Officials said 2.7 million hectares of forest (about 10,400 square miles) were ablaze on Tuesday as soaring temperatures, lightning storms and strong winds combined, sending smoke hundreds of miles to reach some of Russia's biggest regional cities.
The fires, which began earlier this month, and the Russian government's lacklustre response have raised concerns over Moscow's commitment to addressing climate change. The country relies heavily on the oil and gas industry and has a poor record of enforcing green initiatives.
The decision to declare the states of emergency on Wednesday came after two petitions attracted more than 1 million signatures demanding the government take action against the wildfires, which authorities previously dismissed as a natural occurrence, saying putting them out was not economically viable.
"The role of fires [in climate change] is underestimated. Most of the fires are man-made," Grigory Kuksin, head of the fire protection department at Greenpeace Russia, told the Financial Times. "Given the changing climate, this has led to the fire acreage expanding quickly, and the smoke spreading wider."
Rising Temperatures Put Forests at Risk
Environmental groups worry that in addition to the destruction of carbon-absorbing forest, the carbon dioxide, smoke and soot released will accelerate temperature increases that are already melting permafrost in northern Russia. An estimated 12 million hectares of Russian forest has burned this year.

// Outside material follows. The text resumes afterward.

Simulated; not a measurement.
{"formula": "InGaSnO5", "space_group": "P2/m", "property": "spin–orbit splittings at the band edges", "method": {"name": "r²SCAN with spin–orbit coupling", "program": "dft", "known_error": "In our tests on 11 semiconductors with no atom heavier than tellurium, r²SCAN's split-off energies were typically 5% under the measured ones (in Carrier and Wei, arXiv:cond-mat/0403409), while its gaps are usually too narrow, and its spin splittings have had only one test against measurement (Sakano et al., arXiv:1205.3005)."}, "notes": ["The bands, and so the gap, were made self-consistent with spin–orbit coupling, with no atom moved.", "The crystal has an inversion, which with time reversal keeps every level twofold, so no band's spins are split.", "The remaining notes are on the crystal's structure and ground state.", "The gap of an oxide of Zn, Cd, In or tetravalent Sn in r²SCAN is often half the real one."], "structure": {"cell": {"a": 10.911, "b": 3.216, "c": 11.845, "beta": 99.16}, "sites": [["In", "2m", 0.3819, 0, 0.3299], ["In", "2n", 0.3031, 0.5, 0.0766], ["Ga", "2m", 0.4008, 0, 0.8483], ["Ga", "2n", 0.0853, 0.5, 0.2645], ["Sn", "1a", 0, 0, 0], ["Sn", "1c", 0, 0, 0.5], ["Sn", "2n", 0.3095, 0.5, 0.5926], ["O", "2m", 0.0482, 0, 0.334], ["O", "2m", 0.1852, 0, 0.0271], ["O", "2m", 0.3012, 0, 0.706], ["O", "2m", 0.3091, 0, 0.4845], ["O", "2m", 0.4273, 0, 0.1503], ["O", "2n", 0.0035, 0.5, 0.1156], ["O", "2n", 0.1156, 0.5, 0.548], ["O", "2n", 0.2538, 0.5, 0.2567], ["O", "2n", 0.3721, 0.5, 0.9164], ["O", "2n", 0.4953, 0.5, 0.636]], "relaxed_in": "r²SCAN", "starting_structure": "a calculated one from the Materials Project"}, "values": {"r²SCAN_gap_without_the_coupling_eV": 2.21, "r²SCAN_gap_with_the_coupling_eV": 2.21, "valence_top_at": "Γ", "conduction_bottom_at": "Γ", "valence_spin_splitting_meV": 0, "valence_spin_splitting_coefficient_α_eV_Å": 0, "conduction_spin_splitting_meV": 0, "conduction_spin_splitting_coefficient_α_eV_Å": 0}, "ground_state": {"method": "r²SCAN", "program": "dft", "energy_above_hull_meV_per_atom": 15, "magnetic_order": "none"}, "notes_on_the_results": {"notes": ["Without the coupling, neither edge is a threefold level that lies clear of the other bands, so no split-off energy is given."]}, "run_times": {"this_property": ["r²SCAN+SOC single point with band energies (32 atoms, 24 k-points, with a search for the band edges over many further k-points): 36 s on 16 vCPUs (AMD EPYC)."]}}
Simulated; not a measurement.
{"formula": "Rb2BeBr4", "space_group": "P2_1/m", "property": "electric field gradients and quadrupole couplings", "method": {"name": "r²SCAN+rVV10", "program": "dft", "known_error": "In our tests on 74 crystals, 83 quadrupole couplings of various elements lay typically 10% from the measured ones, and within 25% four times in five, though small ones can be far off."}, "notes": ["The gradients are for atoms at rest. Vzz is the tensor's principal value of largest size. A coupling is the size of eQVzz/h, for the isotope's tabulated quadrupole moment Q (Stone, IAEA, INDC(NDS)-0833, 2021). A site's number counts its element's sites in the structure's order.", "The remaining notes are on the crystal's structure and ground state.", "The gap of a halide in r²SCAN+rVV10 is typically 25 to 35% too narrow, by our tests."], "caution": "Some of these results are doubtful; see the notes after them.", "values": {"sites": {"Rb1": {"Vzz_1e21_V_per_m2": -0.8, "asymmetry": 0.83, "isotope": "87Rb", "quadrupole_coupling_size_MHz": 2.59, "highest_NQR_line_MHz": 1.44}, "Rb2": {"Vzz_1e21_V_per_m2": -2.56, "asymmetry": 0.78, "isotope": "87Rb", "quadrupole_coupling_size_MHz": 8.27, "highest_NQR_line_MHz": 4.53}, "Be": {"Vzz_1e21_V_per_m2": 0.095, "asymmetry": 0.39, "isotope": "9Be", "quadrupole_coupling_size_MHz": 0.122, "highest_NQR_line_MHz": 0.063}, "Br1": {"Vzz_1e21_V_per_m2": 18.7, "asymmetry": 0.04, "Vzz_axis": "towards a neighbouring Be", "isotope": "79Br", "quadrupole_coupling_size_MHz": 139, "highest_NQR_line_MHz": 69.7}, "Br2": {"Vzz_1e21_V_per_m2": 19.7, "asymmetry": 0.28, "Vzz_axis": "towards a neighbouring Be", "isotope": "79Br", "quadrupole_coupling_size_MHz": 147, "highest_NQR_line_MHz": 74.5}, "Br3": {"Vzz_1e21_V_per_m2": 17.3, "asymmetry": 0.04, "Vzz_axis": "towards a neighbouring Be", "isotope": "79Br", "quadrupole_coupling_size_MHz": 129, "highest_NQR_line_MHz": 64.6}}}, "structure": {"cell": {"a": 6.85, "b": 7.206, "c": 9.589, "beta": 109.88}, "sites": [["Rb", "2e", 0.1634, 0.25, 0.4001], ["Rb", "2e", 0.3027, 0.25, 0.9692], ["Be", "2e", 0.6743, 0.25, 0.7731], ["Br", "2e", 0.834, 0.25, 0.0195], ["Br", "2e", 0.8981, 0.25, 0.6553], ["Br", "4f", 0.4769, 0.0049, 0.7137]], "relaxed_in": "r²SCAN+rVV10", "starting_structure": "a calculated one from the Alexandria database"}, "ground_state": {"method": "r²SCAN+rVV10", "program": "dft", "energy_above_hull_meV_per_atom": 0, "magnetic_order": "none"}, "notes_on_the_results": {"notes": ["By Löwdin's projections, Br1's p orbital along the axis of Vzz holds 1.69 electrons, and the two across it 1.92 each on average; Br2's p orbital along the axis of Vzz holds 1.68 electrons, and the two across it 1.91 each on average; Br3's p orbital along the axis of Vzz holds 1.68 electrons, and the two across it 1.91 each on average. These counts move charge from anions to cations, so they compare only between sites with like neighbours, and to about 0.03 electron. In our tests such counts followed large changes of a gradient, but not always those of about 10%.", "Where the asymmetry is near 1, Vzz's sign and axis say little."]}, "run_times": {"this_property": ["r²SCAN+rVV10 single point with electric field gradients (14 atoms, 90 k-points): 13 s on 16 vCPUs (Intel Xeon).", "r²SCAN+rVV10 single point (14 atoms, 90 k-points): 17 s on 16 vCPUs (Intel Xeon).", "Together these used 8.0 vCPU-minutes."]}}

Temperatures in Siberia last month were as much as 8 degrees Celsius (14°F) above long-term averages and hit all-time records in some areas, according to data from Russia's state meteorological agency.

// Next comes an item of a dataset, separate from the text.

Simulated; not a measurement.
{"formula": "SrNi6As2", "space_group": "P4/mmm", "property": "magnetic moments under pressure", "method": {"name": "r²SCAN, from cells of slightly less and more volume with the shape and atoms relaxed, at 0 K", "program": "dft", "known_error": "In our tests of r²SCAN on three strongly magnetic metals, the net moment's fall with pressure was within 12% of the measured one in two of them, but three times too small in YFe₂, and in 29 crystals whose d ln m/d ln V was 1 or more, another meta-GGA found no magnetic order in half, and typically differed by a factor of two in the rest."}, "notes": ["The remaining notes are on the crystal's structure and ground state.", "r²SCAN can give a metal moments that are too large, or that the real one lacks, and can choose the wrong order."], "caution": "Some of these results are doubtful; see the notes after them.", "structure": {"cell": {"a": 4.02, "c": 8.316}, "sites": [["Sr", "1a", 0, 0, 0], ["Ni", "1b", 0, 0, 0.5], ["Ni", "1d", 0.5, 0.5, 0.5], ["Ni", "4i", 0, 0.5, 0.3379], ["As", "2h", 0.5, 0.5, 0.1988]], "relaxed_in": "r²SCAN", "starting_structure": "a calculated one from the Alexandria database"}, "values": {"log_moment_slope_with_log_volume": null, "hydrostatic_bulk_modulus_GPa": 89.9}, "ground_state": {"method": "r²SCAN", "program": "dft", "energy_above_hull_meV_per_atom": 93, "magnetic_order": "ferromagnetic"}, "notes_on_the_results": {"notes": ["With 2% less and more volume (steps of 0.02 in ln V), and the shape and atoms relaxed, in the same magnetic order, the pressure changes by +1.86 and −1.73 GPa, which is a bulk modulus of 89.9 GPa. Each 1% of volume changes a by 0.20% and c by 0.61%.", "The integral of the spin density's size, which is 0.28 μB per atom, changes by −0.11% when squeezed and by +1.03% when stretched. Those make no single slope, as where the spin state changes. The squeezed side alone gives a d ln m/d ln V of 0.06 and the stretched side 0.52, and neither counts as a result."]}, "run_times": {"this_property": ["r²SCAN relaxation in a fixed cell, 5 runs (9 atoms, 648 k-points, spin-polarised): from 23 s (2 steps) to 72 s (3 steps) on 16 vCPUs (Intel Xeon), summing to 3.5 min."]}}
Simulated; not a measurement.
{"formula": "YSc5N6", "space_group": "C2/m", "property": "band gap", "method": {"name": "HSE06, without phonons or spin–orbit coupling, but for the values that name the coupling", "program": "dft"}, "notes": ["Coordinates of k are in the reciprocal axes of the conventional cell."], "values": {"band_gap_eV": 0.95, "gap_type": "indirect", "valence_top_at": "Γ", "conduction_bottom_at": "zone-boundary point k = (0, 1, 0)", "least_direct_gap_eV": 1.85, "least_direct_gap_at": "zone-boundary point k = (0.5, 0.5, −0.5)", "band_gap_with_spin_orbit_eV": 0.94}, "structure": {"cell": {"a": 5.6, "b": 9.701, "c": 5.595, "beta": 109.47}, "sites": [["Y", "2a", 0, 0, 0], ["Sc", "2d", 0, 0.5, 0.5], ["Sc", "4g", 0, 0.3337, 0], ["Sc", "4h", 0, 0.1689, 0.5], ["N", "4i", 0.2582, 0, 0.7446], ["N", "8j", 0.2435, 0.3284, 0.7453]], "relaxed_in": "r²SCAN", "starting_structure": "a calculated one from the Alexandria database"}, "ground_state": {"method": "r²SCAN", "program": "dft", "energy_above_hull_meV_per_atom": 39, "band_gap_eV": 0.38, "magnetic_order": "none"}, "notes_on_the_results": {"notes": ["The gap with spin–orbit coupling is HSE06's, less the 0.01 eV that the coupling takes from the gap in r²SCAN on this structure."], "on_the_method": {"known_error": "In our tests on 27 semiconductors to which it gave under 1 eV, HSE06 missed the measured gap by 0.2 eV on average."}}, "run_times": {"this_property": ["HSE06 single point with band energies (12 atoms, 5×5×5 k-mesh, bands at 2 k-points): 69 s on 16 vCPUs (AMD EPYC).", "r²SCAN+SOC single point with band energies (12 atoms, 5×5×5 k-mesh, with a search for the band edges): 74 s on 16 vCPUs (AMD EPYC).", "Together these used 38 vCPU-minutes.", "Of these, the runs added for a study of the band edges with spin–orbit coupling used 20 vCPU-minutes."]}}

"This is a common natural phenomenon, to fight with it is meaningless, and indeed sometimes, perhaps even harmful," Alexander Uss, governor of the Krasnoyarsk region, said Monday. "Now, if a snowstorm occurs in winter ... it does not occur to anyone to drown icebergs so that we have a warmer weather."
Russian Prime Minister Dmitry Medvedev sent his natural resources minister Dmitry Kobylkin to the affected regions on Tuesday amid reports that smoke from the fires has spread as far north as the Arctic Circle and south to Novosibirsk, Russia's third-largest city.

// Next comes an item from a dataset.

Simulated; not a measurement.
{"formula": "Ag3BeF5", "space_group": "I4/mcm", "property": "electric field gradients and quadrupole couplings", "method": {"name": "r²SCAN", "program": "dft", "known_error": "In our tests on 74 crystals, 83 quadrupole couplings of various elements lay typically 10% from the measured ones, and within 25% four times in five, though small ones can be far off."}, "notes": ["The gradients are for atoms at rest. Vzz is the tensor's principal value of largest size. A coupling is the size of eQVzz/h, for the isotope's tabulated quadrupole moment Q (Stone, IAEA, INDC(NDS)-0833, 2021). A site's number counts its element's sites in the structure's order.", "The remaining notes are on the crystal's structure and ground state.", "r²SCAN puts Cu's and Ag's filled d levels too high, so such a compound's gap is typically 1 to 2 eV too narrow, and can close."], "structure": {"cell": {"a": 6.375, "c": 11.058}, "sites": [["Ag", "4a", 0, 0, 0.25], ["Ag", "8h", 0.1643, 0.6643, 0], ["Be", "4b", 0, 0.5, 0.25], ["F", "4c", 0, 0, 0], ["F", "16l", 0.1377, 0.6377, 0.3338]], "relaxed_in": "r²SCAN", "starting_structure": "a calculated one from the Alexandria database"}, "values": {"sites": {"Ag1": {"Vzz_1e21_V_per_m2": 1.7, "asymmetry": 0.0}, "Ag2": {"Vzz_1e21_V_per_m2": -6.03, "asymmetry": 0.31}, "Be": {"Vzz_1e21_V_per_m2": -0.056, "asymmetry": 0.0, "Vzz_axis": "along c", "isotope": "9Be", "quadrupole_coupling_size_MHz": 0.071, "highest_NQR_line_MHz": 0.036}, "F1": {"Vzz_1e21_V_per_m2": -4.12, "asymmetry": 0.0}, "F2": {"Vzz_1e21_V_per_m2": 4.56, "asymmetry": 0.31}}}, "ground_state": {"method": "r²SCAN", "program": "dft", "energy_above_hull_meV_per_atom": 2, "magnetic_order": "none"}, "run_times": {"this_property": ["r²SCAN single point with electric field gradients (18 atoms, 200 k-points): 17 s on 4 vCPUs (Intel Xeon)."]}}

"No settlements are currently ablaze and there have been no fatalities," said Kobylkin, who added: "The forecast of fire danger in the territory of [Siberia] is still unfavorable. There is a probability of exceeding the average values of temperatures in a number of territories of other federal districts."
Petitions Call for More Preventive Action
Greenpeace said it planned to submit a petition with more than 200,000 signatures to President Vladimir Putin's administration on Thursday demanding better response to wildfires and more preventive action. A separate petition on the website Change.org has attracted more than 800,000 signatures.
"Smoke going north-east, as it normally does, is very dangerous as it leads to ice melting, permafrost shrinking and those areas emitting methane," said Kuksin.
"This time the smoke went westward, affecting large cities," he added. "[But] still no one was going to put them out, and that led to public outcry at the injustice because whenever there is even a small fire near Moscow, it gets put out immediately not to allow any trace of smoke to reach the capital."